_About this exercise:_
From the entries below, retype only the lines from the one with "Formula; Symmetry; Case; Functional;" through the one with "C10H4N2S2; P-1; -1%", exactly as written.

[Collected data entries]
● ● ● ● ● ● ●
formula; symmetry; case; theory; result
CoPtMo2; #25; -; optPBE-vdW; "density of states N(E) averaged over approximately E_F ± 0.2 eV 0.698 states/eV per atom; avg. Fermi velocity v_F 4.103 10⁵ m/s"
Zr3C2As; P63/mmc; -; DFT (r2SCAN); density of states N(E) averaged over approximately E_F ± 0.4 eV 0.305 states/eV per atom
Na2Rb3I5; #71; -; DFT (LDA); direction-averaged hole mass m_h (harmonic mean) 0.853 m₀
Ga4Cu2Fe; #139; (100)-plane biaxial strain: -3%; SG4; calculated band-gap energy 0.00 eV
{"compound": "1T-NiTe2", "method": "rev-vdW-DF2", "longitudinal acoustic velocity (v_L) [km s⁻¹]": 3.55, "transverse speed of sound [km s⁻¹]": 1.93, "Debye temperature θ_D [K]": 221}
{"compound": "chalcopyrite CuInS2", "space_group": "I-42d", "observed": "Debye temperature = 273 K (calorimetric, low-temperature heat capacity)", "method": "LAK", "longitudinal acoustic velocity (v_L) [km s⁻¹]": 4.84, "transverse speed of sound [km s⁻¹]": 2.51, "Debye temperature θ_D [K]": 293}
{"compound": "CeTe3", "space_group": "Cmcm", "method": "rVV10", "longitudinal acoustic velocity (v_L) [km s⁻¹]": 3.14, "transverse speed of sound [km s⁻¹]": 1.71, "Debye temperature θ_D [K]": 170}
{"compound": "AuBe5-type ZrNi5", "space_group": "F-43m", "observed": "Debye temperature = 485 K (AuBe5 type)", "method": "DFT (PBE)", "longitudinal acoustic velocity (v_L) [km s⁻¹]": 5.94, "transverse speed of sound [km s⁻¹]": 3.20, "Debye temperature θ_D [K]": 457}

Simulation summary

With r2SCAN, we obtain for a Zn atom (bonded to 4 O; 2.45 Å from the defect) at interstitial H (charge -1; as a hydroxyl; nearest metals Ga at 2.4 Å, Zn at 2.5 Å, Zn at 2.5 Å, In at 2.6 Å and In at 3.1 Å) in amorphous InGaZnO$_4$ with a low mass density of 5.24 g cm⁻³ (remark: such values missed their lab check; a learned potential made the glass; metals trap two of the electrons, and in HSE06 such forms are almost never as stable as charge +1; includes a lasting rearrangement of the glass) a ⁶⁷Zn quadrupolar coupling constant C_Q of 27.7 MHz and an asymmetry parameter of the nuclear quadrupole interaction of 0.28.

First-principles data

PBEsol on HSE06 geometries run on hexagonal GaN, V_Ga-B_Ga complex, charge -1, spin 1, about C1 symmetry, nucleus: Ga with 4 N at 1.93 to 1.99 Å, 1.99 Å from the atom with the most spin (remark: the isotropic part lacks core polarization) finished: Fermi contact term for ⁶⁹Ga = -41.3 MHz, b(⁶⁹Ga) (axial hf term, A∥ = a + 2b) = -0.58 MHz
Formula; Symmetry; Case; Functional; Lattice parameter a [Å]; Cell parameter along the b axis [Å]; Length of lattice vector c [Å]; ρ [g cm⁻³]; Average distance from each atom to its closest neighbor [Å]; Minimum first-shell distance around N [Å]
C10H4N2S2; P-1; -1% biaxial strain in the (010) plane; HSE06+D3; 3.842; 7.577; 8.061; 1.563; 1.235; 1.158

Within rev-vdW-DF2, the band of the symmetric C-H stretch of CH3 bonded to N (4 modes per cell) at the reacting site after the step Hf(NMe2)4 → Hf(NMe2)3* + NMe2* on clean Ru(0001) (simulation cell of 1.0 nm²) (remark: not checked against measurements; the product may have lower forms) is found to have an IR band intensity per simulation cell (electric field along the surface normal) of 64 km/mol.
Mo_3 cluster adsorbed on Mo(110) (lowest-lying isomer found, unreacted with the support) was studied in RPBE (remark: the same calculation in r2SCAN+rVV10 missed its lab check), where its energy gain per atom on clustering of isolated adatoms (positive if clustering is favorable) equals 0.24 eV, its binding energy of one atom to the rest of the adsorbed cluster, relative to an isolated adatom (positive if bound) equals 0.37 eV, its energy per metal atom referenced to the bulk phase of the metal equals 0.70 eV and its cohesive energy per atom of the adsorbed cluster, including its bonding to the surface, vs. free atoms (positive = bound) equals 4.95 eV.
Within r²SCAN+rVV10, the reaction O(surface) + 2 HF(g) → 2 F(surface) + H2O(g) on α-cristobalite SiO2(101) with 4.9 F per nm², after replacing 1.2 O per nm² by 2 F each (1.63 nm² cell) (remark: not checked against measurements) is found to have a ΔE_r averaged over coverage from 0 to this value of -0.87 eV and an average reaction energy from 0.6 per nm² to this coverage of -0.90 eV.
Sc3Ni4Si4 (Immm) (r2SCAN structure, axes a < b < c) was studied in PBEsol, where its areal ballistic conductance for transport normal to the (001) plane equals 0.360 ×10¹⁵ S/m², its areal ballistic conductance for transport normal to the (100) plane equals 0.441 ×10¹⁵ S/m², its areal ballistic conductance for transport normal to the (010) plane equals 0.280 ×10¹⁵ S/m², its areal ballistic conductance for transport normal to the (110) plane equals 0.408 ×10¹⁵ S/m², its areal ballistic conductance for transport normal to the (101) plane equals 0.433 ×10¹⁵ S/m² and its areal ballistic conductance for transport normal to the (011) plane equals 0.307 ×10¹⁵ S/m².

MACE-MPA-0 (machine-learned potential) gives ordered Si₁.₅Sn₀.₂₅Ge₀.₂₅C in P1 (remark: doubtful: the cell and its end members may not have kept one structure) a ΔE_mix vs. P21 Si₃C₂Ge and P21 Si₃C₂Sn of 6.017 meV per atom.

Formula; Symmetry; Case; Theory; Remark; Density of electronic states g(E) within roughly 0.4 eV on either side of the Fermi level [states/eV per atom]
ordered AuIn₀.₅Al₁.₅; No. 115; neutral Au antisite on the In site, simulation box of 24 atoms; PBEsol; -; 0.317
Ni₂SrSi₂; No. 139; neutral vacant Ni site, simulation box of 25 atoms; PBEsol; -; 0.594
Co₇Mo₂WNb₃; No. 160; -; PBEsol; doubtful: the average over energy may be far from the value at the Fermi level itself, and can even change the other way; 1.240
IrBaP; No. 198; -; HSE06; -; 0.246
Sn₂Si₅C; No. 6; C-site B, site fraction 1/4; HSEsol; -; 0.131
TeSe; P212121; -; r2SCAN; doubtful; 0.376
ZnY₈As₃Te₄; No. 166; As-site Al, site fraction 1/6; LDA; -; 0.477
ZrCd3; Pm-3m; neutral C interstitial, 32-atom cell; GAM; -; 0.632
Hf2InTe4; P2/m; neutral In-on-Hf antisite (site 2 of 2), 28-atom cell; optB88-vdW; -; 0.329
Ti5NbC3; C2/m; Ag substituting for Ti (site 2 of 4), 1 in 20; r²SCAN+SOC; -; 0.588
Bi₂AuCa; No. 129; neutral O at an interstitial site, simulation box of 32 atoms; BEEF-vdW; -; 0.496
SnSb11; P3m1; -; mBEEF; -; 0.260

[DFT-r2SCAN] wurtzite Si0.5Ge0.5 (remark: without LO-TO splitting): ω_max(Γ) = 413 cm-1; vs experiment: Si0.5Ge0.5 (diamond-type random alloy, Fd-3m): highest zone-centre phonon 490 cm⁻¹ (film, 300 K, Raman scattering)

Within HSE06+D3, RbKLiAlAs2 (space group C2/m, monoclinic) is found to have a theoretical direct band gap of 2.66 eV, a theoretical band-gap energy (incl. SOC) of 2.53 eV, a mass per unit volume of 3.58 g/cc and an energy relative to competing phases of 3 meV per atom. Within the Bethe-Salpeter equation (on r²SCAN's bands), BaLu2O4 (space group Cmcm) (gap: HSE06) is found to have an E_b^BSE (lowest singlet exciton) of 0.461 eV and an offset above S_1 of the lowest singlet exciton that is not optically dark of 268 meV. In experiments on Pb2O3 (P21/c), the volume is 15.28 Å³/atom (diffraction). Within r²SCANh, Pb2O3 (lead sesquioxide) (space group R-3, rhombohedral) is found to have a volume per atom of 18 Å³ per atom. Within r²SCAN+U, WO2 (space group P21) is found to have a magnetic moment of 0.0 Bohr magnetons per atom. Within r²SCAN, Hf2In2N (space group P-6m2, hexagonal) is found to have a compression modulus of 112 GPa. the (110) MnNi2CdSb2 surface (space group I-42d, tetragonal) was studied in r²SCAN, where its E_surf equals 1.0 J m-2. Within r²SCAN+D4, KLa3NiPtTe3 (space group R-3m, rhombohedral) is found to have a magnetic moment of 0.0 Bohr magnetons per atom. Within r²SCAN, CsCuThSeS2 (space group Cmcm) is found to have a formation energy per atom of -1.7 eV per atom.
● ● ● ● ● ● ●
_Result for this task:_
Formula; Symmetry; Case; Functional; Lattice parameter a [Å]; Cell parameter along the b axis [Å]; Length of lattice vector c [Å]; ρ [g cm⁻³]; Average distance from each atom to its closest neighbor [Å]; Minimum first-shell distance around N [Å]
C10H4N2S2; P-1; -1% biaxial strain in the (010) plane; HSE06+D3; 3.842; 7.577; 8.061; 1.563; 1.235; 1.158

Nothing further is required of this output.